Mr. Hewitt appealed and Hewitt v. Helix Energy Sols. Grp., 956 F.3d 341 (5th Cir. 2020) resulted. The Fifth Circuit reversed the lower court finding that since Mr. Hewitt was paid on a daily rate rather than a weekly or bi-weekly, or monthly basis regardless of the hours worked. He “…was not paid on a salary basis.” Id. at 344. A petition for writ of certiorari was filed with the United States Supreme Court, and it granted cert.
The Court entertained the argument in October of last year, and the decision was recently released.
The Supreme Court agreed with the Fifth Circuit. While Hewitt was a highly compensated employee with supervisory responsibilities, daily rate workers could only qualify as being paid on a salary basis when they met the requirements of the special rule under 29 CFFR §541.604(b). The requirements of the special rule were not met here. That left the Court to review the requirements under other sections. The sections, including §§600, 601, and 602, linked the concept of salary as being tied to the “stability and security of a regular weekly monthly or annual pay structure.”
The mere fact that Mr. Hewitt received his paycheck every two weeks did not make it a salary since that paycheck could vary based on the number of days that Mr. Hewitt worked. Thus rather than receiving a set amount of money regardless of whether he worked one day or ten days in a two-week timeframe, he only received the daily rate “salary” for each day he worked. This means of payment pushed Mr. Hewitt into the nonexempt category and entitled them to overtime compensation.
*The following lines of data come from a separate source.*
| crystal | space group | case | theory | result |
|---|---|---|---|---|
| orthorhombic Hf5B6 | Cmmm | (010)-oriented surface, outermost layer Hf, subsurface B and B | r²SCAN | mean E_surf 1.98 J/m^2; average isotropic surface stress (positive = tensile) 4.7 N/m |
| wurtzite gallium phosphide | P63mc | N on the P site (NP), at the allowed chemical potentials that minimize its formation energy | r2SCAN with HSE06 band edges | formation energy for EF in the middle of the band gap 1.29 eV |
| wurtzite aluminum nitride | - | C on the N site neighboring C on the N site (CN–CN) | HSE | (0/+2) transition level above the valence band 1.45 eV; (0/+2) transition level below the conduction band 4.15 eV; (-1/0) acceptor level above the valence band 1.79 eV; (-1/0) acceptor level below the conduction band 3.81 eV; (-2/-1) double acceptor level above the valence band 2.75 eV; (-2/-1) double acceptor level below the conduction band 2.85 eV |
| orthorhombic RhNbP | Pnma | (001)-oriented surface, outermost layer Nb, subsurface P | r²SCAN | average surface stress (fxx + fyy)/2 (positive in tension) 2.6 N/m |
| Cd5TeS4 | I-4m2 | interstitial H | HSE | (0/+1) donor level above the valence band 1.36 eV; (0/+1) donor level below the conduction band 0.02 eV |
| tetragonal CoSr2N2 | I4/mmm | (110)-oriented surface, outermost layer CoSr2N2, subsurface CoSr2N2 | r²SCAN | γ_surf 0.63 J/m^2 |
| monoclinic MgCu2SiTeSe3 | Cm | Si vacancy defect (VSi) | r2SCAN with HSE06 band edges | no. of unpaired electrons for defect charge +2 0.00; no. of unpaired electrons for defect charge 0 0.00; no. of unpaired electrons for defect charge -1 1; no. of unpaired electrons for defect charge -2 2; no. of unpaired electrons for defect charge -3 1 |
| tetragonal SnZnCuAgTe4 | I-4 | Zn antisite on the Cu site (ZnCu) | r2SCAN+rVV10 with HSE06 band edges | (0/+1) donor level above the valence band 0.43 eV; (0/+1) donor level below the conduction band 0.01 eV |
| cubic strontium nitride fluoride (Sr2NF) | Fd-3m | N vacancy defect (VN) | r2SCAN with HSE06 band edges | (+2/+3) triple donor level above the valence band 0.10 eV; (+2/+3) triple donor level below the conduction band 2.34 eV; (+1/+2) double donor level above the valence band 1.31 eV; (+1/+2) double donor level below the conduction band 1.14 eV |
| c-hafnium(IV) nitride | - | vanadium on the Hf site | HSE | (0/+1) donor level above the valence band 0.15 eV; (0/+1) donor level below the conduction band 1.79 eV; (-1/0) acceptor level above the valence band 0.96 eV; (-1/0) acceptor level below the conduction band 0.98 eV; (-2/-1) double acceptor level above the valence band 1.83 eV; (-2/-1) double acceptor level below the conduction band 0.12 eV |
| orthorhombic MgBaO2 | Cmcm | Mg vacancy defect (VMg), at the allowed chemical potentials that minimize its formation energy | r2SCAN with HSE06 band edges | defect formation energy of the +3 charge state for EF at the valence band edge 1.59 eV; defect formation energy of the +2 charge state for EF at the valence band edge 1.66 eV; defect formation energy of the +1 charge state for EF at the valence band edge 2.30 eV; defect formation energy of the -1 charge state for EF at the valence band edge 3.88 eV; defect formation energy of the -2 charge state for EF at the valence band edge 5.47 eV |
| Sr2CaTeO6 | P21/c | (001) surface, ending in 2 O over CaTe and, on the other side, ending in O over 2 Sr | r²SCAN | mean E_surf 1.23 J/m^2; position of filled surface states above the valence band edge 0.76 eV; unoccupied surface-state position below the conduction band edge 1.50 eV; average isotropic surface stress (positive = tensile) 0.9 N/m |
With DFT (PBEsol), we obtain for EuMoCoP<sub>2</sub> (space group I-4m2) an incompressibility of 90 GPa. Calculations on WRuCoCu (space group Pmmm) with HSE06 hybrid DFT yield a wavenumber of the lowest-lying optical phonon at the Brillouin zone centre (negative if imaginary) of 97.74 1/cm. With HSE06 hybrid DFT, we obtain for NaAgIn2S2Te2 (space group C2) an electron band mass of 0.17 m0. With HSE06 hybrid DFT, we obtain for Ba<sub>2</sub>AuCu (space group R3m) (-2.4% [1-100] uniaxial strain) a calculated band gap of 0.0 eV. Calculations on rock-salt MgSe (space group Fm-3m) (+3.6% [001] uniaxial strain) with r2SCAN+D3(BJ) (remark: without LO-TO splitting) yield a highest optical phonon frequency at Γ of 211 1/cm. Calculations on Na<sub>3</sub>Cd<sub>2</sub>Cl<sub>7</sub> (space group I4/mmm) with r2SCAN+D3(BJ) yield a formation energy from the elements of -1.6 eV/atom. With r2SCAN meta-GGA, we obtain for SrSi<sub>2</sub> (space group P6<sub>3</sub>mc) (in the unit cell of BaSi<sub>2</sub>) an average nearest-neighbor distance of 2.748 Å and an average distance from the Sr site to its 16 nearest neighbors of 3.715 Å. Calculations on La<sub>3</sub>SbBiAs (space group C2/c) (P = 2 GPa) with HISS+SOC yield a D(E) averaged from about 0.4 eV below to about 0.4 eV above E<sub>F</sub> of 0.116 states/eV per atom. With r2SCAN+D3(BJ), we obtain for VN<sub>2</sub>S<sub>6</sub> (space group R3) (remark: without LO-TO splitting) a highest optical phonon frequency at Γ of 772 1/cm. With rVV10, we obtain for V3S2 (space group I4/mmm) an incompressibility of 77 GPa. Calculations on In<sub>2</sub>GaAlP<sub>4</sub> (space group P3m1) (P = 4 GPa) with optB88-vdW yield an average volume per atom of 23 Å³/atom. With optPBE-vdW, we obtain for ZnAlAsO (space group Pca21) a formation energy from the elements of -1.1 eV/atom. With r2SCAN meta-GGA, we obtain for W3Zn2CdGa6 (space group Fmmm) a density ρ of 11.09 g/cc, an average nearest-neighbor distance of 2.652 Å, a lattice parameter a of 5.390 Å, a lattice parameter b of 8.352 Å, a c-axis length of 16.14 Å and an average distance from the Ga site to its 12 nearest neighbors of 2.781 Å. With rev-vdW-DF2+U, we obtain for Sc<sub>3</sub>VO<sub>4</sub>Br<sub>4</sub> (space group Fmm2) a largest single-site spin moment (m<sub>max</sub>) of 1.912 μ_B. With DFT (PBEsol), we obtain for Sc<sub>3</sub>AlN<sub>4</sub> (space group Pm-3m) (-2.25% [001] uniaxial strain) a ΔE vs. the undeformed cell of 6.944 meV/atom and a longitudinal stress in uniaxial tension (+) or compression (−) of -9.493 GPa. With PET-OMAD-S (machine-learned potential), we obtain for LaMo<sub>2</sub>Si<sub>2</sub>C (space group P4/mmm) (remark: without LO-TO splitting) a highest optical phonon frequency at Γ of 582 1/cm. With DFT (PBEsol), we obtain for TiCu<sub>4</sub>Al<sub>3</sub> (space group I4/mmm) a formation energy from the elements of -0.2 eV/atom. With HSEsol, we obtain for ScIn3 (space group I4/mmm) a calculated band gap of 0.0 eV. Calculations on CdInSbSe (space group R3m) with HSE06 hybrid DFT yield an average volume per atom of 32 Å³/atom. With r2SCAN+rVV10, we obtain for HfV<sub>2</sub>S<sub>2</sub>Se<sub>4</sub> (space group P3m1) a magnetization M of 0.2 μB/atom. With DFT (PBEsol), we obtain for Pt<sub>5</sub>In (space group P-62m) (biaxial ε<sub>∥</sub> = -1.6%, (0001) plane) a wavenumber of the lowest-lying optical phonon at the Brillouin zone centre (negative if imaginary) of 54.47 1/cm. Calculations on C<sub>3</sub>BrN (space group P2<sub>1</sub>/m) with rVV10 (remark: doubtful) yield a m<sub>h</sub>* (harmonic average over directions) of 1.373 m0. With CHGNet 0.3.0 (machine-learned potential), we obtain for BaVO2 (space group R-3m) (remark: not the ground state) a Voigt–Reuss–Hill shear modulus of 46.63 GPa, a Hill Young's modulus E<sub>H</sub> of 120.5 GPa, an elastic constant C<sub>11</sub> of 148.7 GPa, an elastic constant C<sub>12</sub> of 44.05 GPa, an elastic constant C<sub>13</sub> of 86.15 GPa and an elastic constant C<sub>33</sub> of 157.5 GPa. With PET-OMAD-S (machine-learned potential), we obtain for VW4 (space group R-3m) an incompressibility of 271 GPa.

The net result here is that a salary must be tied to at least a weekly rate of pay unless meeting the requirements of the special rule. The special rule would require the employer to guarantee that the daily rate employee would receive each week an amount (above $455) “…bearing a ‘reasonable relationship' to the weekly amount he usually earned.
Many employers had their eyes on this case. Some may now be scrambling to adjust their methods of payment. Others may be “asleep at the wheel,” and a class action may be looming. While employers can use many “creative” arrangements to avoid overtime, the daily rate salary is difficult to pass muster.